The title “Au Pays du Cocaine” was inspired by Pieter Bruegel the Elder’s 1567 painting Het Luilekkerland. That title literally translates to “The Lazy-Tasty Land.” In English, the painting is known as The Land of Cockaigne. Cockaigne was an imaginary medieval utopia, often depicted in art and folk tales as a place brimming with excess and hedonism, where people had no need to work. Essentially, it was the exact opposite of a medieval peasant’s difficult daily life.
Bruegel’s painting depicts a small group of men relaxing after having overindulged, perhaps waiting to recover before doing it all again. They are surrounded by what’s left of their previous meal. But Bruegel wasn’t necessarily presenting Cockaigne in a positive light. An inscription at the bottom of the painting makes his intention clear: “The lazy and gluttonous farmers, soldiers, and clerks get there and taste all for nothing.” Bruegel’s view of Cockaigne also depicts sloth and gluttony, two of the seven deadly sins.

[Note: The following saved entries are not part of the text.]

Simulation summary

PBE predicts that ScYAl2O6 [P-3m1] (-3% biaxial strain in the (0001) plane, other dimensions held) (remark: doubtful) has a mean electron mass of 1.19 electron masses.

LDA predicts that SnGe3O8 [C2/m] (-1% uniaxial strain along [001]) has a mean electron mass of 0.23 electron masses.

mBJ predicts that the lead tin titanium oxide Pb$_3$SnTi$_2$O$_9$ [Cmmm] (remark: doubtful) has a mean electron mass of 2.62 electron masses.

PBEsol gives Ge7Si3 [R3m] a mean electron mass of 0.21 electron masses.

LDA gives matlockite-type SrFCl [P4/nmm] (+3% uniaxial strain along [100]) a mean electron mass of 0.55 electron masses.

Experiment gives unstrained InP (F-43m) an electron mass of 0.079 m_e (298 K, density-of-states). PBE+D3(BJ) gives cubic InP [F-43m] (under uniaxial strain of +2% in the [111] direction) a mean electron mass of 0.04 electron masses.

r2SCAN gives the lutetium bismuth aluminum oxide LuBiAl$_2$O$_6$ [P4/mmm] a mean electron mass of 0.36 electron masses.

LDA gives PbSnSSe [Pm] (under uniaxial strain of -2.25% in the [010] direction) (remark: doubtful: the gap is so narrow that the bands may be inverted) a mean electron mass of 0.13 electron masses.

LDA predicts that an atomically thin sheet of molybdenum selenide MoSe$_2$ (with the lattice vectors of MoS$_2$) has a mean electron mass of 0.53 electron masses.

PW91 predicts that ZrSiO$_4$ [Cmmm] (at a pressure of 6 GPa) has a mean electron mass of 0.59 electron masses.

LDA predicts that the cadmium zinc tin oxide CdZnSn$_2$O$_6$ [R3] (+0.75% (10-10) biaxial strain) has a mean electron mass of 0.19 electron masses.

WC gives Al$_3$As$_2$Sb [P3m1] a mean electron mass of 0.19 electron masses.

Geese Modernized a Few Concepts From the 16th Century Painting and Brought Them Into the Modern Age
The song, however, changes “Cockaigne” to “Cocaine,” in effect updating the concept of Cockaigne for modern audiences. As described by SongFacts, “Au Pays du Cocaine” alludes to “a place where abundance becomes excess, pleasure becomes compulsion, and the magic roast goose is replaced by a substance that ruins far more lives than it improves,” or “Cockaigne rewritten for an age of self-destruction.”

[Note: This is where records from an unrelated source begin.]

Computed values

* WNi12Ga3 (P4/mmm): r²SCAN bulk modulus 217 GPa
* orthorhombic TaK₃Te₂Se₂ (Pnma): r2SCAN+rVV10 bulk modulus 16 GPa
* Zn3BeSe4 (P-43m): LDA bulk modulus 74 GPa
* tetragonal CrLiGeO₄ (P4₃22): r2SCAN+U+rVV10 bulk modulus 153 GPa
* orthorhombic GaPr₃O₆ (Cmc2₁): r2SCAN+rVV10 bulk modulus 137 GPa
* Y2ZrO5 (C2/c): r²SCAN bulk modulus 140 GPa
* cubic Bi₁₂Au₄Ba (Im-3): r2SCAN+rVV10 bulk modulus 62 GPa
* trigonal Sn₂AuPd₂ (P3m1): LDA bulk modulus 137 GPa
* La3Pd7Ge4 (Immm): r²SCAN bulk modulus 100 GPa
* orthorhombic Lu₃Ge₄ (Cmcm): r²SCAN bulk modulus 86 GPa
* orthorhombic WCoTeO₆ (P2₁2₁2): r2SCAN+U+rVV10 bulk modulus 75 GPa
* orthorhombic SrTa₂O₆ (strontium metatantalate) (Pbam): r²SCAN bulk modulus 135 GPa
* orthorhombic Zr₄BiTe₃ (Pmmn): r²SCAN bulk modulus 39 GPa
* monoclinic Ba₃YCr₄P₈O₃₂ (C2): r2SCAN+U bulk modulus 72 GPa
* tetragonal MnHf₂Si₂ (P4/mbm): r²SCAN bulk modulus 142 GPa
* trigonal Ga₂Ti₆C (P-3m1): r²SCAN bulk modulus 132 GPa
* orthorhombic CuZrGe (Pnma): PBEsol bulk modulus 150 GPa
* MnFeSiO4 (Pnma): r2SCAN+U bulk modulus 136 GPa
* Sc4Al3C6 (P63/mmc): r²SCAN bulk modulus 168 GPa
* MnGe53 (F-43m): r²SCAN bulk modulus 69 GPa
* trigonal Mg₃O₅H₄ (P-3m1): r2SCAN+rVV10 bulk modulus 67 GPa
* BaRuP (P4/nmm): r²SCAN bulk modulus 39 GPa
* InTaS2 (P-6m2): r²SCAN bulk modulus 58 GPa
* hexagonal CoBa₃N₃ (P6₃/m): r²SCAN bulk modulus 35 GPa
* Sc2Zn3Si (Pmc21): r²SCAN bulk modulus 94 GPa
* FeTe8S7O32 (P1): r²SCAN bulk modulus 24 GPa
* tetragonal ZnGa₂Se₄ (zinc gallium selenide) (P-42m): r²SCAN bulk modulus 49 GPa [measured: ZnGa2Se4 (defect stannite, I-42m): bulk modulus 47 GPa (powder, 300 K, high-pressure X-ray diffraction)]
* tetragonal NdLiS₂ (I4₁/amd): r2SCAN+rVV10 bulk modulus 54 GPa
* orthorhombic Hf₄BN₂ (Cmcm): r²SCAN bulk modulus 219 GPa
* monoclinic Mo₂W₆V₃ (C2/m): r²SCAN bulk modulus 280 GPa
* DyMnSi (Pnma): r²SCAN bulk modulus 86 GPa
* orthorhombic LiH₂SeI (Pmma): r2SCAN+D4 bulk modulus 14 GPa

With that in mind, “Au Pays du Cocaine” could be comparing a relationship to an addiction. It’s a familiar theme throughout music history. Or the singer could be assuring a potential partner he’ll always be there, even during struggles with addiction. Or could be presenting a relationship as its own version of Cockaigne, especially as Bruegel may have seen it: Something damaged by too much of a good thing.